No wonder Tuku Morgan is rapturous – the Waikato regional council has just given Maori a special deal

Iwi within the Waikato Regional Council catchment are celebrating the council’s decision to create two Maori seats, according to Waatea News.

Tainui chairman Tukoroirangi Morgan says his iwi is “rapturous” at the council decision, says Radio NZ.

Of course they are celebrating. Of course they are rapturous.

They have just persuaded non-Maori on the council to tip the political playing field in their favour.

They are made of sterner stuff on the Hamilton City Council – hurrah – which has decided not to introduce Maori seats.

The Herald gives us a count of the numbers of tossers on the regional council: it voted eight to four in favour of introducing Maori constituencies for Waikato for the 2013 triennial election.

Chairman Peter Buckley is gurgling about the groundwork for strengthening Maori representation starting in 2006. That’s when the council reduced the number of councillors from 14 to 12 and adjusted constituency boundaries to allow for two members to be elected from Maori constituencies in the future.

He seems besotted by the Treaty of Waitangi.

“This council has long recognised the special status of the Treaty of Waitangi in New Zealand society and the potential for improving Maori representation in regional governance,” Mr Buckley said.

Alf salutes councillor Russ Rimmington, who opposed the idea, saying the council should run a poll on whether there should be Maori seats.

Yep. Thats sounds democratic.

On the other hand, we must wonder about councillor Lois Livingston who said Maori had had no representation on the council for more than 20 years and the time was now “absolutely right” for the seats.

“Maori make up 20 per cent of the population here and we know what the outcome would be if this went to a poll – people would be completely against the idea.”

Let’s look at what she is saying.

For people to be “completely against the idea”, 100 per cent of voters would have to register their opposition. Alf’s grasp of mathematics can be feeble sometimes, but he thinks this requires the 20 per cent of Maori to add their votes to the 80 per cent of other voters in giving the idea the thumbs down.

Oh, and what about the past 20 years?

Were Maori disenfranchised and denied the right to vote in the Waikato region?

And were they barred from standing as candidates?

Alf does note that Environment Waikato will publicly notify the decision to introduce Maori seats, advising that a poll can be held on the issue if 5 per cent of electors call for it.

Let’s see what comes of that.

But the Hamilton City Council will retain the status quo for its 2013 and 2016 elections.

It says instead it will look at better ways to engage with Maori.

Councillors voted four to nine against the change.

Councillor John Gower said he believed in equal opportunity.

“Everybody in New Zealand should have the same opportunity and that opportunity should not be divided between race, creed or colour.”

And Councillor Roger Hennebry pointed out there were as many Asians in the city as Maori. He reckoned a poll would show 80 per cent of people did not support it.

Margaret Forsyth, a Maori who seeks no favours, said she did not think Maori should be given special treatment.
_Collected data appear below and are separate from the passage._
Computed values

1. cubic In2O3, (111) plane strained biaxially by +0.75%: HSE calculated smallest direct gap 2.518 eV [experiment: unstrained In2O3 (Ia-3): band gap 2.61 eV]
2. hcp Ni (P63/mmc): r²SCAN c13 118.6 GPa, c33 351.1 GPa, c44 59.00 GPa, maximum site-projected spin moment 0.746 μ_B, Poisson's ratio (Voigt–Reuss–Hill average) 0.313, longitudinal wave speed c_L in a polycrystal 5.973 km s⁻¹ [experiment: Ni (Fm-3m): longitudinal speed of sound 5.63 km/s (293 K, isotropic solid); Ni (fcc, Fm-3m): ordered moment 0.6 μB (for Ni, 0 K, neutron diffraction), Poisson's ratio 0.31 (298 K)]
3. Zn2V6N (P4/mmm, no. 123), with the lattice vectors of Ni6Zn2N: optB86b-vdW calculated electronic band gap 0.00 eV
4. HgPbBaO2Cl2 (Cm, no. 8): r²SCAN (remark: doubtful: two programs disagree under PBEsol) reciprocal of the direction-averaged inverse hole effective mass 2.294 m_0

Computed values

| compound | symmetry | functional | remark | result | measured |
|---|---|---|---|---|---|
| RuNiCo3 | I4mm, no. 107 | PET-OMat-S (machine-learned potential) | - | elastic constant C11 147.5 GPa; elastic constant C12 215.1 GPa; elastic constant C13 173.3 GPa; elastic constant C33 259.0 GPa; elastic constant C44 125.7 GPa | - |
| Ta3Sn | Pm-3m, no. 221 | WC | doubtful: the cell is unstable against strain in DFT | elastic constant C11 168.7 GPa; elastic constant C12 198.9 GPa; elastic constant C44 96.85 GPa | - |
| PbZnS2 | P3m1, no. 156 | PET-OMat-S (machine-learned potential) | - | elastic constant C11 65.97 GPa; elastic constant C12 26.67 GPa; elastic constant C13 19.00 GPa; elastic constant C33 46.72 GPa; elastic constant C44 -12.61 GPa | - |
| Pt | Fm-3m | GFN1-xTB (tight binding) | - | elastic constant C11 197.9 GPa; elastic constant C12 190.9 GPa; elastic constant C44 -22.99 GPa | C11 = 348.7 GPa (single crystal, 300 K, inelastic X-ray scattering), C12 = 254 GPa (fcc), C44 = 76.5 GPa (single crystal, 300 K) |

“All my life I have always played on an even plaing field … I have never felt that I needed to say, ‘What about me, I’m Maori, I would like some special treatment here.’ I have always felt you get the best people for the job with an all-out open process.”

Where are the Margaret Forsyths on the regional council?

Oh, and let’s not forget what some Maori leaders really want, when they talk of the treaty partnership.

They mean 50:50.

They can count on there being enough craven non-Maori in places of power to give it to them.

The Crown and Waikato-Tainui not too long ago signed a revised deed of settlement in relation to historical Treaty claims over the Waikato River.
The revised deed of settlement established a single co-governance entity, the Waikato River Authority.

The authority is made up of equal numbers of Crown and iwi-appointed members, including other iwi with interests along the river.

Finlayson was full of blather:

“This settlement reflects the values local iwi share with all New Zealanders,” Mr Finlayson said.

“Its firm focus is on restoring the health of the Waikato River, which is vital for the economic, environmental, and recreational goals of the region and the country.”

But local iwi don’t share the values of all New Zealanders.

This is demonstrated by their rapture at getting an easy ride on to the regional council.

One Response to No wonder Tuku Morgan is rapturous – the Waikato regional council has just given Maori a special deal

  1. Roger Strong says:

    I’m looking for others who also are appalled by this decision of the Waikato Regional Council to have separate Maori seats. Where is the opposition to this and how do I get in contact with them? Is the entire population asleep to this danger to our democracy??